THE MESOZOIC AGES.
Physically, the transition from the Permian to the Trias is easy. In the domain of life a great gulf lies between; and the geologist whose mind is filled with the forms of the Palæozoic period, on rising into the next succeeding beds, feels himself a sort of Rip Van Winkle, who has slept a hundred years and awakes in a new world. The geography of our continents seems indeed to have changed little from the time of the Permian to that next succeeding group which all geologists recognise as the beginning of the Mesozoic or Middle Age of the world’s history, the Triassic period. Where best developed, as in Germany, it gives us the usual threefold series, conglomerates and sandstones below, a shelly limestone in the middle, and sandstones and marls above. Curiously enough, the Germans, recognising this tripartite character here more distinctly than in their other formations, named this the Trias or triple group, a name which it still retains, though as we have seen it is by no means the earliest of the triple groups of strata. In England, where the middle limestone is absent, it is a “New Red Sandstone,” and the same name may be appropriately extended to Eastern America, where bright red sandstones are a characteristic feature. In the Trias, as in the Permian, the continents of the northern hemisphere presented large land areas, and there were lagoons and landlocked seas in which gypsum, magnesian limestones, and rock salt were thrown down, a very eminent example of which is afforded by the great salt deposits of Cheshire. There were also tremendous outbursts of igneous activity along the margins of the continents, more especially in Eastern America. But with all this there was a rich land flora and a wonderful exuberance of new animal life on the land; and in places there were even swamps in which pure and valuable beds of coal, comparable with those of the old coal formation, were deposited.
The triple division of the Trias as a cycle of the earth’s history, and its local imperfection, are well seen in the European development of the group, thus:—
| German Series. | French Series. | English Series. |
| Keuper, Sandstone and Shale | Marnes Irisées | Saliferous and gypseous Shales and Sandstones. |
| Muschelkalk, Limestone and Dolomite | Calcaire Coquillier | Wanting. |
| Bunter, Sandstone and Conglomerate | Grès bigarré | Sandstone and Conglomerate. |
The Trias is succeeded by a great and complex system of formations, usually known as the Jurassic, from its admirable development and exposure in the range of the Jura; but which the English geologists often name the “Oolitic,” from the occurrence in it of beds of Oolite or roe-stone. This rock, of which the beautiful cream-coloured limestone of Bath is an illustration, consists of an infinity of little spheres, like seeds or the roe of a fish. Under the microscope these are seen to present concentric layers, each with a radiating fibrous: structure, and often to have a minute grain of sand or fragment of shell in the centre. They are, in short, miniature concretions, produced by the aggregation of the calcareous matter around centres, by a process of molecular attraction to which fine sediments, and especially those containing much lime, are very prone. This style of limestone is very abundant in the Jurassic system, but it is not confined to it. I have seen very perfect Oolites in the Silurian and the Carboniferous. The Jurassic series, as developed in England, may be divided into three triplets or cycles of beds, in the following way:
| Upper Jurassic | Purbeck Beds. Portland Limestone. Portland Sand. | |
| Middle Jurassic | Kimmeridge Clay, etc. Coral Rag, Limestone. Lower Calcareous Grit, Oxford Clay, etc. | |
| Lower Jurassic[AD] | Cornbrash and Forest Marble. Great and inferior Oolite, Limestone. Lias Clays and Limestones. |
[AD] This last group is very complex, and might perhaps admit of sub division, locally at least, into subordinate cycles.

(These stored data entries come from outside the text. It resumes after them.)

Estimates for ideal, clean interfaces

Task: estimate the ML-predicted r2SCAN+rVV10 result for Im-3m Fe(100)/Pmc2$_1$ InGaN$_2$(100) [wurtzite (11-20)] (remark: this method failed a lab check: work of separation).
Answer: interfacial work of separation 2.62 J m-2

Task: estimate the ML-predicted r2SCAN+rVV10 result for P6$_3$/mmc Nb$_2$GaC(0001)/Fm-3m NbC(100).
Answer: interfacial work of separation 4.09 J m-2

Q: What does ML-predicted r2SCAN+rVV10 give for Pm-3m NiAl(110)/Cmce CoGe$_2$(110)?
A: The interfacial work of separation is 2.75 J m-2.

Task: estimate the ML-predicted r2SCAN+rVV10 result for Pm-3m TbZn(100) on Pnma MoGe2(101).
Answer: interfacial work of separation 3.58 J m-2

Q: What does ML-predicted r2SCAN+rVV10 give for Cmc21 Ca3Ti2O7(100) on Fm-3m LaN(100)?
A: The interfacial work of separation is 1.94 J m-2.

Task: estimate the ML-predicted r2SCAN+rVV10 result for Cmcm Pd$_3$Te$_2$(021)/Fm-3m Rh(111).
Answer: interfacial work of separation 2.81 J m-2

Task: estimate the ML-predicted r2SCAN+rVV10 result for Cmcm Ta$_3$N$_5$(001)/P2$_1$ Te$_2$O$_5$(001).
Answer: interfacial work of separation 1.29 J m-2

Task: estimate the ML-predicted r2SCAN+rVV10 result for P4/mmm NbRu(101)/Fddd RuAl$_2$(111) (remark: this method failed a lab check: work of separation).
Answer: interfacial work of separation 3.46 J m-2

Task: estimate the ML-predicted r2SCAN+rVV10 result for Fm-3m TaN(100)/Cmcm SrSn(001).
Answer: interfacial work of separation 1.19 J m-2

Task: estimate the ML-predicted r2SCAN+rVV10 result for Fd-3m YNi$_2$(111)/P6/mmm LaGa$_2$(0001).
Answer: interfacial work of separation 2.91 J m-2

Q: What does ML-predicted r2SCAN+rVV10 give for Fm-3m Co$_2$FeAl(111)/Pnnm OsP$_2$(010) (remark: this method failed a lab check: work of separation)?
A: The interfacial work of separation is 3.51 J m-2.

Q: What does ML-predicted r2SCAN+rVV10 give for Pm-3m TiTc(100)/C2/m Ni$_3$Sn$_4$(001)?
A: The interfacial work of separation is 3.28 J m-2.

Q: What does ML-predicted r2SCAN+rVV10 give for P-6m2 TaN(11-20)/Pm-3n V$_3$Sn(100)?
A: The interfacial work of separation is 4.67 J m-2.

Task: estimate the ML-predicted r2SCAN+rVV10 result for P6$_3$/mmc Mg(0001)/I4/mmm In(101).
Answer: interfacial work of separation 1.14 J m-2

Q: What does ML-predicted r2SCAN+rVV10 give for P2$_1$/c As$_2$S$_3$(010)/I-42d AgInS$_2$(110)?
A: The interfacial work of separation is 0.33 J m-2.

Task: estimate the ML-predicted r2SCAN+rVV10 result for Pm-3m RuAl(100)/C2/m Ni$_3$Sn$_4$(100).
Answer: interfacial work of separation 4.03 J m-2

These rocks occupy a large space in England, as the names above given will serve to show; and they are also largely distributed over the continent of Europe and Asia which had evidently three great and long-continued dips under water, indicated by the three great limestones. In America the case was different. The Jurassic has not been distinctly recognised in any part of the eastern coast of that continent, which then perhaps extended farther into the Atlantic than it does at present; so that no marine beds were formed on its eastern border. But in the west, along the base of the Rocky Mountains and also in the Arctic area, there were Jurassic seas of large extent, swarming with characteristic animals. At the close of the Jurassic period our continents seem to have been even more extensive than at present. In England and the neighbouring parts of the continent of Europe, according to Lyell, the fresh-water and estuarine beds known as the Wealden have been traced 320 miles from west to east, and 200 miles from north-west to south-east, and their thickness in one part of this area is estimated at no less than 2,000 feet. Such a deposit is comparable in extent with the deltas of such great rivers as the Niger or even the Mississippi, and implies the existence of a continent much more extensive and more uniform in drainage than Europe as it at present exists. Lyell even speculates on the possible existence of an Atlantic continent west of Europe. America also at this time had, as already stated, attained to even more than its present extension eastwards. Thus this later Jurassic period was the culmination of the Mesozoic, the period of its most perfect continental development, corresponding in this to the Carboniferous in the Palæozoic.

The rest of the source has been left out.